I was wondering whether the digits had to be ascending or not.
But that was clarified indirectly in post #3.
 
  • #7
I like Serena said:
Huh? :confused:

I was wondering whether the digits had to be ascending or not.
But that was clarified indirectly in post #3.

I was assuming you just have to avoid sequential pairs. Work it out. I spelled the difference out for the N=4 case.
 
  • #8
How about inclusion/exclusion? first with consecutive pairs, then with triples,

etc.

Still, sorry to tell you, Jamin, you cannot get any arrangement with the numbers

in your name (Sorry, I'm too tired for a quality joke)
 
  • #9
Bacle2 said:
How about inclusion/exclusion? first with consecutive pairs, then with triples,

etc.

Still, sorry to tell you, Jamin, you cannot get any arrangement with the numbers

in your name (Sorry, I'm too tired for a quality joke)

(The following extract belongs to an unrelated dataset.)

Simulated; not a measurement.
{"formula": "K2AgP", "space_group": "Cmcm", "property": "relaxed structure and formation energy", "method": {"name": "r²SCAN+rVV10", "program": "dft", "known_error": "On compounds with a large volume per atom in our tests, it missed measured formation enthalpies by 0.06 eV per atom and volumes by 1.7% on average. Its competing phases and elements may have used one too. Put on one zero, their energies agreed within 0.13 meV per atom in nine of ten, but about one magnetic run in fifty ended in another state."}, "notes": ["A learned potential took the relaxation's first steps, and DFT finished it. No distortion of lower symmetry was looked for, except any that an order of spins or orbitals brings, so the crystal may be unstable against one.", "The hull is built from a list of measured and predicted phases of these elements, in the same method. Most of those were relaxed by a learned potential and then loosely by DFT, which in a few left the potential's cell as it was.", "In our tests the cohesive energies of 22 transition metals missed by 0.4 eV per atom on average, and a compound carries its elements' errors in proportion.", "Our list of phases has no other structure of this formula, so none was compared.", "The gap in r²SCAN+rVV10 is typically 20 to 30% too narrow, by our tests."], "values": {"formation_energy_eV_per_atom": -0.438, "energy_above_hull_meV_per_atom": 0, "cohesive_energy_eV_per_atom": 2.58, "band_gap_eV": 1.44, "gap_is_direct": false, "least_direct_gap_eV": 1.52, "density_g_per_cm3": 3.29, "volume_Å3_per_atom": 27.42, "magnetic_order": "none", "dimensions_of_bonding": 3, "is_polar": false, "nearest_neighbours_Å": {"Ag–P": 2.44, "K–K": 3.32}, "neighbours": {"K": "7 K at 3.32 to 4.14 Å, 4 P (1 at 3.33, 1 at 3.39 and 2 at 3.47 Å) and 4 Ag (2 at 3.55 and 2 at 3.69 Å)", "Ag": "2 P at 2.44 Å (180° apart), 2 Ag at 2.94 Å and 8 K (4 at 3.55 and 4 at 3.69 Å)", "P": "2 Ag at 2.44 Å (74° apart) and 8 K (2 at 3.33, 2 at 3.39 and 4 at 3.47 Å)"}, "lowest_mixture_of_other_formulas": [{"formula": "K3Ag3P2", "space_group": "R-3m", "share_of_atoms": 0.5, "formation_energy_eV_per_atom": -0.39, "structure_is_by_analogy": true}, {"formula": "K5AgP2", "space_group": "P6_3/mmc", "share_of_atoms": 0.5, "formation_energy_eV_per_atom": -0.396, "structure_is_by_analogy": true}], "energy_above_that_mixture_meV_per_atom": -45}, "measured": ["Measured at an unlisted temperature: a = 9.813 Å, b = 7.694 Å and c = 5.964 Å (Asbrand et al., Zeitschrift für Kristallographie - New Crystal Structures 212, 78, 1997; COD 8103396). The relaxed volume is 2.6% smaller. In the measured cell, the relaxed fractional coordinates put every atom within 0.02 Å of its measured place.", "Measured: volume 28.14 Å³/atom (diffraction)."], "structure": {"cell": {"a": 9.729, "b": 7.679, "c": 5.873}, "sites": [["K", "8g", 0.1704, 0.3605, 0.25], ["Ag", "4a", 0, 0, 0], ["P", "4c", 0, 0.7458, 0.25]], "relaxed_in": "r²SCAN+rVV10", "before_relaxation": {"source": "a measured one from the Crystallography Open Database", "space_group": "Cmcm", "cell": {"a": 9.813, "b": 7.694, "c": 5.964}, "sites": [["K", "8g", 0.1706, 0.361, 0.25], ["Ag", "4a", 0, 0, 0], ["P", "4c", 0, 0.7479, 0.25]]}}, "notes_on_the_results": {"notes": ["The formation energy is relative to bcc K, fcc Ag and black P (measured enthalpies start from red P or else from white P, which lies higher).", "The relaxed crystal is itself among the listed phases, one from the Materials Project, and the Materials Project or the COD lists a sample in its space group.", "No moments survive from a start with parallel spins.", "The band gap is indirect, from the zone-boundary point k = (1, 0, 0) to Γ. The least direct gap lies at Γ. Here k is in the reciprocal axes of the conventional cell."]}, "run_times": {"relaxation_and_ground_state": ["r²SCAN+rVV10 single point, 2 runs (8 atoms): 8 s (36 k-points, spin-polarised) and 9 s (180 k-points) on 4 vCPUs (AMD EPYC).", "r²SCAN+rVV10 relaxation (8 atoms, 36 k-points, 6 steps): 12 s on 4 vCPUs (AMD EPYC).", "r²SCAN+rVV10 single point with band energies, 2 runs (8 atoms, 48 k-points): 7 s (bands at 8 k-points) and 12 s (bands at 70 k-points) on 4 vCPUs (AMD EPYC).", "Together these used 3.2 vCPU-minutes."]}}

Yeah, joke's little poor. Did you manage to work it out that way? I do know that the number of admissible orderings depends on the starting number. If it's 1 then it's less than all of the other possibilities. It's not that symmetric. The rest of the leading digits have the same number of orderings. That is a little counterintuitive. And you can figure out those numbers from the N-1 case. This seems a little elaborate. If you've got a simpler way I'd love to hear about it.
 
  • #10
Dick said:
I was assuming you just have to avoid sequential pairs. Work it out. I spelled the difference out for the N=4 case.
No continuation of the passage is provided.